#### REQUIREMENT
From the data below, please reproduce exactly everything from the line that contains "[r²SCAN+rVV10] SnBa3O (No." down to the line that contains "[HSE06] V2O3 (P-1): theoretical", with both ends included.

Segment Start: EXERCISE MATERIAL

PtTe [R3̄m], 2D sheet, 1 monolayer | PBE+D3(BJ) | ⟨dNN⟩: 2.604 Å | out-of-plane distance between the outermost atoms: 4.036 Å | lattice parameter a: 3.940 Å
HfTiGe₂ (010) [P2₁/m], d_slab = 11.4 Å | PBEsol | ⟨dNN⟩: 2.578 Å | extent of the slab's atomic coordinates along the surface normal: 9.801 Å | shortest nearest-neighbor distance: 2.516 Å
NiGaS2Br2 [Pmm2], sheet, 1 layer | rVV10 | ⟨dNN⟩: 2.402 Å | out-of-plane distance between the outermost atoms: 5.478 Å | lattice parameter a: 3.497 Å | cell length b: 4.981 Å
CoAl₄ (001) [I4/m], d_slab = 3.8 Å | PBEsol | ⟨dNN⟩: 2.503 Å | extent of the slab's atomic coordinates along the surface normal: 2.156 Å | shortest nearest-neighbor distance: 2.503 Å
TaWSi4 [Cmmm], (100) surface, 6.9 Å film | PBEsol | ⟨dNN⟩: 2.567 Å | extent of the slab's atomic coordinates along the surface normal: 4.743 Å | shortest nearest-neighbor distance: 2.487 Å
Al2Ge2O7 [C2/c], (001) surface, 4.6 Å film | PBEsol | ⟨dNN⟩: 1.703 Å | extent of the slab's atomic coordinates along the surface normal: 3.344 Å | shortest nearest-neighbor distance: 1.682 Å
Ta₂NbN₃ (010) [Ima2], d_slab = 4.5 Å | LDA | ⟨dNN⟩: 1.991 Å | extent of the slab's atomic coordinates along the surface normal: 3.348 Å | shortest nearest-neighbor distance: 1.972 Å
TlSbPBr (112̄0) [R3m], d_slab = 4.0 Å | PBEsol | ⟨dNN⟩: 2.692 Å | extent of the slab's atomic coordinates along the surface normal: 2.373 Å | shortest nearest-neighbor distance: 2.441 Å
hexagonal close-packed Pd (101̄0), d_slab = 9.4 Å | PBEsol | ⟨dNN⟩: 2.654 Å | extent of the slab's atomic coordinates along the surface normal: 6.941 Å | shortest nearest-neighbor distance: 2.654 Å
SrSi₂ (001) [P4₃32], d_slab = 4.9 Å | r2SCAN | ⟨dNN⟩: 2.610 Å | extent of the slab's atomic coordinates along the surface normal: 3.500 Å | shortest nearest-neighbor distance: 2.323 Å
InGa2P2Sb [P3m1], (11-20) surface, 4.1 Å film | PBEsol | ⟨dNN⟩: 2.392 Å | extent of the slab's atomic coordinates along the surface normal: 3.312 Å | shortest nearest-neighbor distance: 2.286 Å
GaAlPSb [R3m], (11-20) surface, 6.2 Å film | PBE | ⟨dNN⟩: 2.449 Å | extent of the slab's atomic coordinates along the surface normal: 4.970 Å | shortest nearest-neighbor distance: 2.338 Å
vacancy-ordered double perovskite Cs₂PbCl₆ (111), d_slab = 6.3 Å | PBE | ⟨dNN⟩: 2.816 Å | extent of the slab's atomic coordinates along the surface normal: 2.943 Å | shortest nearest-neighbor distance: 2.579 Å
HfZrO₄ (010) [P2₁/m], d_slab = 3.6 Å | PBE | ⟨dNN⟩: 1.991 Å | extent of the slab's atomic coordinates along the surface normal: 1.915 Å | shortest nearest-neighbor distance: 1.989 Å
Hf₂TiSnS₈ [P2/m], 2D sheet, 2-layer stack | PBE+D3(BJ) | ⟨dNN⟩: 2.487 Å | out-of-plane distance between the outermost atoms: 8.939 Å | average spacing between neighboring layers: 5.780 Å
AgCu₃O₂ (110) [Cmce], d_slab = 4.4 Å | PBEsol (remark: doubtful: the cells may differ in a second way, such as a distortion that only some of them made, so their differences needn't come from the stated change) | ⟨dNN⟩: 1.904 Å | extent of the slab's atomic coordinates along the surface normal: 4.344 Å | shortest nearest-neighbor distance: 1.799 Å
Si₅C₂Ge₃ (010) [Cm], d_slab = 5.3 Å | PBEsol | ⟨dNN⟩: 2.079 Å | shortest nearest-neighbor distance: 1.805 Å
FeSbO₄ (110) [I4₁md], d_slab = 4.7 Å | PBE | ⟨dNN⟩: 1.919 Å | extent of the slab's atomic coordinates along the surface normal: 4.382 Å | shortest nearest-neighbor distance: 1.882 Å
PbSe [Cmcm], sheet, 1 layer | rev-vdW-DF2 | ⟨dNN⟩: 2.823 Å | out-of-plane distance between the outermost atoms: 2.861 Å | lattice parameter a: 4.375 Å
Cd₂ZnS₃ (100) [C2], d_slab = 12.0 Å | r2SCAN | ⟨dNN⟩: 2.384 Å | extent of the slab's atomic coordinates along the surface normal: 10.49 Å | shortest nearest-neighbor distance: 2.258 Å
Ti₂CN (110) [P4/mmm], d_slab = 6.4 Å | PBE | ⟨dNN⟩: 2.094 Å | extent of the slab's atomic coordinates along the surface normal: 4.420 Å | shortest nearest-neighbor distance: 2.023 Å
tetragonal rutile VO₂ (100), d_slab = 9.2 Å | PBE | ⟨dNN⟩: 1.843 Å | extent of the slab's atomic coordinates along the surface normal: 8.846 Å | shortest nearest-neighbor distance: 1.757 Å
vacancy-ordered double perovskite Cs₂PtBr₆ (110) [Fm3̄m], d_slab = 15.0 Å | PBEsol | ⟨dNN⟩: 2.740 Å | extent of the slab's atomic coordinates along the surface normal: 14.62 Å | shortest nearest-neighbor distance: 2.463 Å
FePd (112̄0) [R3̄m], d_slab = 9.5 Å | PBE | ⟨dNN⟩: 2.577 Å | extent of the slab's atomic coordinates along the surface normal: 8.154 Å | shortest nearest-neighbor distance: 2.444 Å
YPb₃ (111) [Pm3̄m], d_slab = 14.1 Å | PBE | ⟨dNN⟩: 3.285 Å | extent of the slab's atomic coordinates along the surface normal: 11.45 Å | shortest nearest-neighbor distance: 3.215 Å
HgCd₂ZnO₄ (112̄0) [P3m1], d_slab = 3.5 Å | PBEsol | ⟨dNN⟩: 2.013 Å | extent of the slab's atomic coordinates along the surface normal: 1.879 Å | shortest nearest-neighbor distance: 1.859 Å
W₃Ge₂Si₄ (100) [C2/m], d_slab = 11.9 Å | PBEsol | ⟨dNN⟩: 2.506 Å | extent of the slab's atomic coordinates along the surface normal: 11.36 Å | shortest nearest-neighbor distance: 2.343 Å
MgPt2Al, (001) film, about 10 Å thick (on the ordered crystal's own axes), with Cd for the outermost Mg | PBEsol | ⟨dNN⟩: 2.563 Å | out-of-plane distance between the outermost atoms: 9.010 Å | substituent–host NN distance in the slab: 2.727 Å
TiNiSi₂ (100) [Pmn2₁], d_slab = 3.8 Å | PBEsol | ⟨dNN⟩: 2.356 Å | extent of the slab's atomic coordinates along the surface normal: 2.259 Å | shortest nearest-neighbor distance: 2.270 Å
Ga2AlSb3 [P3m1], (11-20) surface, 4.3 Å film | LDA | ⟨dNN⟩: 2.590 Å | extent of the slab's atomic coordinates along the surface normal: 2.782 Å | shortest nearest-neighbor distance: 2.578 Å
YP (001) [Fm3̄m], d_slab = 5.6 Å | PBEsol | ⟨dNN⟩: 2.755 Å | extent of the slab's atomic coordinates along the surface normal: 2.905 Å | shortest nearest-neighbor distance: 2.755 Å
rock-salt ZrN (110) [Fm3̄m], d_slab = 9.8 Å | PBE | ⟨dNN⟩: 2.219 Å | extent of the slab's atomic coordinates along the surface normal: 7.957 Å | shortest nearest-neighbor distance: 2.179 Å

Simulation summary

Crystal & Symmetry & System & Theory & Remark & Result \\
\hline
hexagonal KZnCO3F & #187 & fixed KCdCO3F cell & DFT-r2SCAN & doubtful & hole conductivity effective mass (directional harmonic mean) 2.644 mₑ \\
Ba2TiSnO6 & P4/mmm & +2.4% uniaxial strain along [001], other dimensions held & SCAN & doubtful & hole conductivity effective mass (directional harmonic mean) 1.181 mₑ \\
trigonal Ga5AlP4As2 & #156 & +0.8% [11-20] uniaxial strain & DFT-PBE & - & hole conductivity effective mass (directional harmonic mean) 0.169 mₑ; energy difference ΔE with respect to the unstrained lattice 0.446 meV/atom; longitudinal stress in uniaxial tension (+) or compression (−) 0.875 GPa \\
potassium trifluorozincate fluoroperovskite & - & - & PBEsol+D3(BJ) & doubtful & hole conductivity effective mass (directional harmonic mean) 1.118 mₑ \\
Sn3Ge5S4Se4 & - & free-standing 2D crystal, biaxial in-plane strain ε = +2% & GLLB-SC & - & hole conductivity effective mass (directional harmonic mean) 0.288 mₑ \\
tetragonal Ba2TiZrO6 & #123 & - & PBEsol+U & doubtful & hole conductivity effective mass (directional harmonic mean) 1.277 mₑ \\
monoclinic Ga3Al3Sb3Bi2As & #8 & under 6 GPa & DFT (LDA) & - & hole conductivity effective mass (directional harmonic mean) 0.153 mₑ \\
InGaAlN3 & P3m1 & - & mBJ & doubtful & hole conductivity effective mass (directional harmonic mean) 0.649 mₑ \\
monoclinic ordered In0.5Al1.5O3 & #8 & - & BLYP & doubtful & hole conductivity effective mass (directional harmonic mean) 1.532 mₑ \\
phenacite-type germanium(IV) nitride & - & +1% equibiaxial strain in (0001) & DFT-PBE & doubtful & hole conductivity effective mass (directional harmonic mean) 4.133 mₑ; energy difference ΔE with respect to the unstrained lattice 2.689 meV/atom \\
hexagonal RbCa4AsO3 & #187 & fixed KCa4AsO3 cell & DFT-PBE & - & hole conductivity effective mass (directional harmonic mean) 2.149 mₑ \\
monoclinic Y6ScGaN8 & #12 & +0.5% [001] uniaxial strain & DFT-PBE & - & hole conductivity effective mass (directional harmonic mean) 0.416 mₑ; energy difference ΔE with respect to the unstrained lattice 0.227 meV/atom; longitudinal stress in uniaxial tension (+) or compression (−) 1.149 GPa \\
monoclinic AlB2N3 & #12 & - & rVV10 & doubtful & hole conductivity effective mass (directional harmonic mean) 1.137 mₑ \\
tetragonal PtZnO2 & #129 & -0.75% equibiaxial strain in (001) & rev-vdW-DF2 & doubtful & hole conductivity effective mass (directional harmonic mean) 0.371 mₑ \\
trigonal ordered MoS1.75Se0.25 & #156 & -1% equibiaxial strain in (0001) & optB88-vdW & - & hole conductivity effective mass (directional harmonic mean) 1.046 mₑ \\
tetragonal Sn2GeSiO8 & #82 & - & DFT-PBEsol & doubtful & hole conductivity effective mass (directional harmonic mean) 9.312 mₑ \\
trigonal Tl2Al2SSe3 & #156 & -2.4% strain along the [1-100] axis, no transverse cell relaxation & PBE+D3(BJ) & doubtful & hole conductivity effective mass (directional harmonic mean) 0.398 mₑ \\
hexagonal ordered Ge1.5Si1.5N4 & #174 & - & LAK & doubtful & hole conductivity effective mass (directional harmonic mean) 6.022 mₑ \\
rhombohedral GaAl6P7 & #160 & - & revPBE & - & hole conductivity effective mass (directional harmonic mean) 0.349 mₑ \\
KScTi2O6 & P4/mmm & - & DFT-PBE & - & hole conductivity effective mass (directional harmonic mean) 1.172 mₑ \\
cubic Sr2HfPbO6 & #225 & - & DFT-PBE & - & hole conductivity effective mass (directional harmonic mean) 1.296 mₑ; VRH shear modulus G 67.48 GPa; aggregate Young's modulus Y (VRH) 173.4 GPa; C11 257.9 GPa; C12 72.78 GPa \\
SrPbHf2O6 & Pmm2 & on the lattice of BaPbHf2O6 & DFT-PBEsol & doubtful & hole conductivity effective mass (directional harmonic mean) 1.687 mₑ \\
B4P2AsSb & Pmm2 & - & GFN1-xTB (tight binding) & - & hole conductivity effective mass (directional harmonic mean) 0.213 mₑ; VRH shear modulus G 115.8 GPa; aggregate Young's modulus Y (VRH) 275.3 GPa; Poisson's ratio (Voigt–Reuss–Hill average) 0.188; Vickers hardness H_V from an empirical formula 17.49 GPa \\
monoclinic TaNbO5 & #11 & - & DFT-PBEsol & - & hole conductivity effective mass (directional harmonic mean) 2.315 mₑ \\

Calculations on technetium at the silicon position (Tc_Si) in α-quartz silicon(IV) oxide (space group P3221) (most stable configuration of each charge state) with hybrid DFT (HSE06) (remark: the supercell may bias an open shell's anisotropy; not checked against measurements) yield a slope of the formation energy with tensile biaxial strain in the (001) plane (charge -1, Fermi level at the valence band top) of -101 meV/%, a slope of the formation energy with tensile strain under uniaxial stress along [100] (charge -1, Fermi level at the valence band top, minimum over orientations) of -71 meV/% and a slope of the formation energy with tensile strain under uniaxial stress along [100] (charge -1, Fermi level at the valence band top, maximum over orientations) of -9 meV/%.
Calculations on Co substituting Si at the Σ3 (112)[1-10] symmetric tilt GB in Fm3̄m fluorite CoSi2 (interface area per antisite atom A = 1.04 nm²) with DFT-PBEsol (remark: not checked against measurements) yield a segregation energy from a substitutional site in bulk CoSi2 (negative if bound) (most stable site) of -0.87 eV.
With r²SCAN-D4//ωB97X-D3(BJ), we obtain for the gas-phase dissociation ReF4 → ReF3 + F (remark: not checked against measurements) a bond dissociation energy at 0 K of 4.88 eV.
With rev-vdW-DF2 on r²SCAN+rVV10 geometries, we obtain for the reaction Si-CH3 + NH3 → Si-NH2 + CH4 of one molecule with one Si-CH3 bond in hydrogenated amorphous SiC with 42 atomic percent hydrogen (simulated as Si40C44H60) (at one 1.86 Å bond picked for a low product, with the attacked Si bonded to 4 C, and the leaving C to 3 H and 1 Si at angles of 107°, 113° and 114° to the bond) (remark: not checked against measurements; the glass is a bond-switching model) an energy of the molecule beside the bond before it reacts (relative to the free gas and the empty glass) of 0.54 eV.
Calculations on a Zn atom (bonded to 4 O; 2.46 Å from the defect) at interstitial H (charge -1; as a hydroxyl; nearest metals Zn at 2.5 Å, Ga at 2.9 Å, In at 2.9 Å, Ga at 2.9 Å and In at 3.0 Å) in a-In–Ga–Zn–O with cation ratio In:Ga:Zn = 3:1:2 with DFT (r2SCAN) (remark: not checked against measurements; a learned potential made the glass; it may ionize in a larger cell; metals trap two of the electrons, and in HSE06 such forms are almost never as stable as charge +1; without the cell's charged background, about 0.2 eV higher per unit of positive charge; with the core hole its sign may differ) yield an initial-state Zn 1s binding-energy shift (relative to its element's mean in the defect-free film) of 0.62 eV and an initial-state Zn 1s binding-energy shift (relative to the same atom without the defect) of 0.51 eV.
Calculations on 4H-SiC(0001), with one H on each top Si atom, after adsorbing 2.0 H per nm² (lateral cell area of 0.98 nm²) with r²SCAN+rVV10 (remark: a rebuilt layer, which a real surface needn't reach; from a provisional projection; on the hexagonally stacked one of this polytype's two terraces) yield a mean ICOHP of the intact back bonds to C before the modification (surface Si bonded to 1 H of the added atoms) of -7.13 eV and a mean ICOHP of the intact back bonds to C after the modification (surface Si bonded to 1 H of the added atoms) of -7.27 eV.
With HSE06 on r²SCAN+rVV10 geometries, we obtain for N in place of O at the 180° domain wall on (010) in polar orthorhombic (Pca21) HfO2 (with the tetragonal pattern kept and the polar layers in register, charge -1, defect at (0.25, 0.75, 0.25) of the non-polar parent's cell, 3-fold O site, one defect per 53 Å² of wall) (remark: not checked against measurements; uncorrected for its images' field, which can attract the wall) a size of its energy difference between the two domains of 0.002 eV.
Calculations on Ta on Si's site in diamond cubic Si (space group Fd-3m) (charge 0, spin 1/2, about D2d symmetry, nucleus: Si with 4 Si at 2.36 Å, 8.04 Å from the atom with the most spin, mean of 8 alike) with hybrid DFT (HSE06) (remark: the isotropic part lacks core polarization) yield a principal ²⁹Si hyperfine value (smallest in size) of -1.19 MHz, a principal ²⁹Si hyperfine value (middle in size) of -1.23 MHz and a principal ²⁹Si hyperfine value (largest in size) of -1.37 MHz.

[r2SCAN] NiAs-type rhodium monotelluride: L* (CIELAB colour) = 82, color coordinate a* = -3, CIE b* = 14, CIELAB chroma C* = 14
[r²SCAN+rVV10] MgCaSrSbAs (No. 36): EFG tensor eigenvalue Vzz for Sr = 4.41 ×10²¹ V/m², electric field gradient asymmetry η at the strontium nucleus = 0.37, abs(CQ) for Sr = 32.5 MHz, frequency of the uppermost Sr NQR line = 5.36 MHz, EFG tensor eigenvalue Vzz for Ca = 1.17 ×10²¹ V/m², electric field gradient asymmetry η at the calcium nucleus = 0.67
[r2SCAN] ZnPdTeO6 (P-31c): Zn 3d orbital occupancy per atom = 9.9, occupied Zn 3d band centre relative to the VBM = -4.55 eV, Pd 4d orbital occupancy per atom = 7.8, occupied Pd 4d band centre relative to the VBM = -3.81 eV, Te 5s orbital occupancy per atom = 0.7, occupied Te 5s band centre relative to the VBM = -9.72 eV
[r2SCAN] Zn10LaSr (No. 47): real part of the dielectric constant at a wavelength of 633 nm = -3.2, dielectric loss factor ε″ at 633 nm wavelength = 27
[r2SCAN] SrRa4H10 (No. 166): mean Bader charge on radium atoms = 1.50 e, mean Bader charge on strontium atoms = 1.56 e, mean Bader charge on hydrogen atoms = -0.75 e
[r2SCAN] NbAu2Zn3 (P4/mmm) (remark: metallic, and in good metals electrons carry most of the heat): Pugh ratio (K/G) = 4.17, compressional wave velocity = 3.96 km s⁻¹, shear wave velocity = 1.69 km s⁻¹, Debye sound velocity vD = 1.91 km s⁻¹, characteristic Debye temperature Θ = 226 K, amorphous limit of the lattice thermal conductivity = 0.65 W/(m K)
[r²SCAN+rVV10 shifted to the HSE06 gap] HgCu2SiTe3Se (No. 8): theoretical absorption onset energy minus bandgap = 0.21 eV, direct absorption edge (α = 10 μm⁻¹) = 1.83 eV, α at 589 nm (direct transitions only) = 18 per μm, photovoltaic efficiency limit of a 0.5 μm film from direct optical transitions = 20.2 %
[r2SCAN] V2Sc3Si3 (No. 193): largest sphere-integrated spin magnetisation = 1.44 Bohr magnetons, energy change from the most favourable altermagnetic order to the most favourable competing order = -19 meV per magnetic atom
[r2SCAN] Cu2Cr3TaS8 (Pmna): occupied S 3p band centre relative to the VBM = -3.84 eV
[r2SCAN] AuYSe2 (No. 46): hull distance = 88 meV per atom, cohesive energy = 4.47 eV per atom, calculated density = 7.71 g/cm³, ΔEf with SOC = -1.312 eV per atom
[r2SCAN] ZnAl4O7 (C2/c): modulus of hydrostatic compression = 142 GPa
[r²SCAN+rVV10 shifted to the HSE06 gap] C13H14Cl2N2O2RuS (No. 2): RI (long-wavelength limit) = 1.89, optical permittivity ε_opt = 3.56, n(589 nm) = 1.95, birefringence in the long-wavelength limit = 0.127, refractive-index anisotropy at 589 nm = 0.152, Abbe's number = 17
[r2SCAN] Ti6C2O2N (No. 12): average volume of titanium atoms by Bader partitioning = 9.8 Å³, average volume of carbon atoms by Bader partitioning = 12.6 Å³, average volume of oxygen atoms by Bader partitioning = 10.8 Å³, average volume of nitrogen atoms by Bader partitioning = 11.4 Å³
[r²SCAN+rVV10] SiTeCl (C2/m): Si 3p orbital occupancy per atom = 2.4, Te 5s orbital occupancy per atom = 1.8, occupied Te 5s band centre relative to the VBM = -10.63 eV, Te 5p orbital occupancy per atom = 4.2, occupied Te 5p band centre relative to the VBM = -2.14 eV, Cl 3p orbital occupancy per atom = 5.4
[r²SCAN+rVV10] SnBa3O (No. 74), 119Sn Mössbauer spectrum: Sn IS vs. CaSnO3 or SnO2 = 1.83 mm/s, tin quadrupole splitting Δ = 0.01 mm/s, EFG tensor eigenvalue Vzz for Sn = -0.124 ×10²¹ V/m², electric field gradient asymmetry η at the tin nucleus = 0.76
[r2SCAN] GaAlO3 (R32): energy separation between the two highest valence bands = 0.04 eV
[r²SCAN+U] CoTi4P6O24 (No. 148): theoretical lowest direct bandgap = 3.15 eV
[HSE06] V2O3 (P-1): theoretical lowest direct bandgap = 2.46 eV; vs experimental value: V2O3 (C2/c): band gap 0.6 eV (at an unstated temperature)
[r²SCAN+rVV10] Bi2Sn6Pd (No. 189): Bi 6s orbital occupancy per atom = 1.9, DOS-weighted average of E − EF over occupied Bi 6s states = -10.86 eV, Bi 6p orbital occupancy per atom = 3.0, DOS-weighted average of E − EF over occupied Bi 6p states = -3.14 eV
[r2SCAN] Cu2ZnHfS4 (I-42m): abs(CQ) for Zn = 1.14 MHz, frequency of the uppermost Zn NQR line = 0.343 MHz, EFG tensor eigenvalue Vzz for Hf = 6.35 ×10²¹ V/m², electric field gradient asymmetry η at the hafnium nucleus = 0.00, abs(CQ) for Hf = 518 MHz, frequency of the uppermost Hf NQR line = 111 MHz
[r2SCAN] In6Pd4Sr (No. 187): product of resistivity and electron mean free path along the least favourable axis = 21.8 ×10⁻¹⁶ Ω m²
[r2SCAN] Ga2Rh3Y (No. 191): density of states at the Fermi energy = 0.51 per eV per atom
[r²SCAN+U] PrMn2O5 (Pbam): Pr 5d orbital occupancy per atom = 1.2, occupied Pr 5d band centre relative to the VBM = -3.22 eV, Mn 3d orbital occupancy per atom = 4.8, occupied Mn 3d band centre relative to the VBM = -3.58 eV, O 2p orbital occupancy per atom = 5.0, occupied O 2p band centre relative to the VBM = -2.79 eV
[r2SCAN] GaIn3Sr3 (No. 12): average volume of strontium atoms by Bader partitioning = 22.8 Å³, average volume of indium atoms by Bader partitioning = 42.2 Å³, average volume of gallium atoms by Bader partitioning = 29.2 Å³
[r²SCAN+rVV10] C16H9NO6 (No. 7): N 2p orbital occupancy per atom = 1.9, occupied N 2p band centre relative to the VBM = -8.39 eV
[r2SCAN] TiNiPt2 (P4/mmm): unscreened free-carrier plasma energy ħω_p = 2.59 eV, minimum Drude plasma frequency over polarization directions = 2.42 eV, lowest-energy plasmon = 22.16 eV, solar absorptance of an opaque sample = 38 %, T_lum (film thickness 10 nm) = 8 %, hyperbolic spectral bandwidth Δ(ħω) = 0.00 eV
[r2SCAN] Cu2BSe3 (No. 36): ε2 at 3 eV excluding the intraband (Drude) term = 1.7, ε2 at 5 eV excluding the intraband (Drude) term = 7.7
[r2SCAN] GaRu6Ti5 (No. 71): R(450 nm) = 60 %, R(550 nm) = 59 %, R(633 nm) = 57 %, R(650 nm) = 57 %
[r2SCAN] CuScSe2 (Pnma): distance between the nearest copper and selenium atoms = 2.38 Å, distance between the nearest scandium and selenium atoms = 2.63 Å
[r²SCAN+rVV10] C10H6AgNO2 (No. 2): theoretical lowest direct bandgap = 1.85 eV
[r2SCAN] Ba4ScPu3O12 (Im-3m): atomic volume = 16.1 Å3/atom
[r2SCAN] GaSc4C2S (No. 187): mean Bader charge on scandium atoms = 1.71 e, mean Bader charge on gallium atoms = -1.08 e, mean Bader charge on carbon atoms = -2.20 e, mean Bader charge on sulfur atoms = -1.38 e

Segment End: EXERCISE MATERIAL

#### TASK SOLUTION
[r²SCAN+rVV10] SnBa3O (No. 74), 119Sn Mössbauer spectrum: Sn IS vs. CaSnO3 or SnO2 = 1.83 mm/s, tin quadrupole splitting Δ = 0.01 mm/s, EFG tensor eigenvalue Vzz for Sn = -0.124 ×10²¹ V/m², electric field gradient asymmetry η at the tin nucleus = 0.76
[r2SCAN] GaAlO3 (R32): energy separation between the two highest valence bands = 0.04 eV
[r²SCAN+U] CoTi4P6O24 (No. 148): theoretical lowest direct bandgap = 3.15 eV
[HSE06] V2O3 (P-1): theoretical lowest direct bandgap = 2.46 eV; vs experimental value: V2O3 (C2/c): band gap 0.6 eV (at an unstated temperature)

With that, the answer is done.